Mother of all ducks

From: Davison Nick <N.A.P.Davison_at_greenwich.ac.uk>
Date: Thu, 20 Jan 2005 15:59:25 GMT


I thought that John Hughes would appreciate this from todays (London) Times.

Nick


Mother of all ducks shared a swamp with Tyrannosaurus rex

Primitive ducks may have lived alongside dinosaurs such as Tyrannosaurus rex, according to new research.

The fossil remains of a 70 million-year-old bird that appears to be an ancestor of modern ducks and geese have been discovered in Antarctica, showing conclusively that the relatives of modern birds lived alongside the dinosaurs.

While the first known bird, Archaeopteryx, lived 147 million years ago, it is commonly recognised to have been a "dead end" species whose descendants died out and did not give rise to modern birds.

The question of when today's birds started to evolve has long been the subject of scientific controversy. Some experts believe that they started to emerge alongside the dinosaurs of the late Cretaceous period, while others insist that bird evolution started only after the extinction of the dinosaurs 65 million years ago.

The discovery of a new species, Vegavis iaai, appears to settle the argument, as it has been conclusively dated to 70 million years ago -comfortably before dinosaurs died out.

Vegavis was found in 1992, but a new analysis of its bones has established it as a distinct species and established its date.

It takes its name from Vega Island in Antarctica, where it was unearthed, the Latin word avis meaning bird, and from the IAA -the Argentine Antarctic Institute, which sponsored the expedition on which it was found.

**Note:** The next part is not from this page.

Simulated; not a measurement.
{"formula": "AgAu3Zn", "space_group": "P-1", "property": "orbital make-up of the electronic states", "method": {"name": "r²SCAN, with Löwdin's projections of the states", "program": "our DFT code", "known_error": "In our tests on 61 crystals, our DFT code and VASP agreed within 0.05 eV on a centre and 1 point on a share nine times in ten, but another choice of orbitals often changes a share by 10 to 60% of itself, and typically moves a centre by 0.1 eV, or by 0.3 for an early metal's d and 0.7 for a metal's p."}, "notes": ["Our DFT code projects the states on free atoms' orbitals, made orthogonal by Löwdin's method, and our own script averages over energy, so counts and shares are approximate.", "A shell's centre is the mean energy of the middle 80% of its filled states, over all its element's atoms, and its marks are the means around their 10% and 90% points. Its count includes its share of the bonds, so a formally empty shell has one too.", "In our tests against measurement (in arXiv:1505.05245 and arXiv:2007.11150), r²SCAN put the d states of Zn and Cd 1.6 to 3.2 eV too high.", "Energies are from the Fermi level, and states are counted down to −12 eV, or −17 for Zn 3d. A shell may have gaps between its marks, so its centre is a mean and needn't be a level. Weight in a distant band can pull a mark far out, and the centre too.", "Densities of states are of both spins, and are converged to about 5%, except beside narrow peaks and in dips. Those at the Fermi level are averaged over about 0.1 eV, so beside a steep edge they take in its tail.", "These states are calculated without spin–orbit coupling, which would split Au 5d.", "The remaining notes are on the crystal's structure and ground state.", "The crystal's structure is within 0.1 Å of space group C2/m."], "caution": "Some of these results are doubtful; see the notes after them.", "structure": {"cell": {"a": 2.94, "b": 7.592, "c": 7.859, "alpha": 103.81, "beta": 100.59, "gamma": 90.06}, "sites": [["Ag", "2i", 0.0942, 0.043, 0.1868], ["Au", "2i", 0.3016, 0.156, 0.6032], ["Au", "2i", 0.3084, 0.6488, 0.6164], ["Au", "2i", 0.499, 0.2882, 0.9995], ["Zn", "2i", 0.1111, 0.5595, 0.2221]], "relaxed_in": "r²SCAN", "starting_structure": "a calculated one from the Alexandria database"}, "values": {"filled_shells": {"Ag 4d": {"electrons_per_atom": 9.9, "centre_eV": -4.58, "lower_mark_eV": -6.2, "upper_mark_eV": -3.1}, "Au 5d": {"electrons_per_atom": 9.8, "centre_eV": -4.62, "lower_mark_eV": -6.5, "upper_mark_eV": -2.9}, "Zn 3d": {"electrons_per_atom": 10.0, "centre_eV": -7.8, "lower_mark_eV": -8.1, "upper_mark_eV": -6.6}}, "states_at_the_fermi_level_per_eV_per_atom": 0.26, "mean_states_per_eV_per_atom_in_ranges_from_the_fermi_level": {"−1.5 to 0 eV": 0.27, "−0.3 to 0 eV": 0.27, "0 to 0.3 eV": 0.24, "0 to 1.5 eV": 0.24}, "shares_at_the_fermi_level_percent": {"Au 5d": 17, "Ag 4d": 4, "the rest": 80}, "states_at_the_fermi_level_per_eV_per_atom_of_its_element": {"Ag 4d": 0.045, "Au 5d": 0.07, "Zn 3d": 0.006}}, "ground_state": {"method": "r²SCAN", "program": "our DFT code", "energy_above_hull_meV_per_atom": 0, "magnetic_order": "none"}, "notes_on_the_results": {"notes": ["Within 1.5 eV of the Fermi level the density of states, per eV and atom and averaged over about 0.1 eV, is highest (0.29) at −1.10 eV. Within 1.5 eV of the Fermi level it is lowest (0.23) at the upper end of that range.", "The rest of the states lies in shells that aren't named, such as most elements' outer s, or in no orbital, as between the atoms. At the Fermi level it is so large that the named shells are a poor description. Most metals' empty p shells aren't projected on, so their neighbours' counts and shares take in part of that weight."]}, "run_times": {"this_property": ["Our DFT code, r²SCAN single point with density of states (10 atoms, 300 k-points, 1,863-point k-mesh for the density of states): 73 s on 16 vCPUs (AMD EPYC)."]}}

Details of the species are published today in the journal Nature.

Julia Clarke, of North Carolina State University, who led the research team, said that Vegavis belonged to the waterfowl family and was "most closely related to Anatidae, which includes true ducks".

That this species lived in the Cretaceous period implied that other ancestors of modern birds, including chickens, had evolved before the dinosaurs died out.

"Hypotheses implying a causal relationship between the extinction of non-avian dinosaurs and diversification of basal avian lineages must address these new data," the scientists said.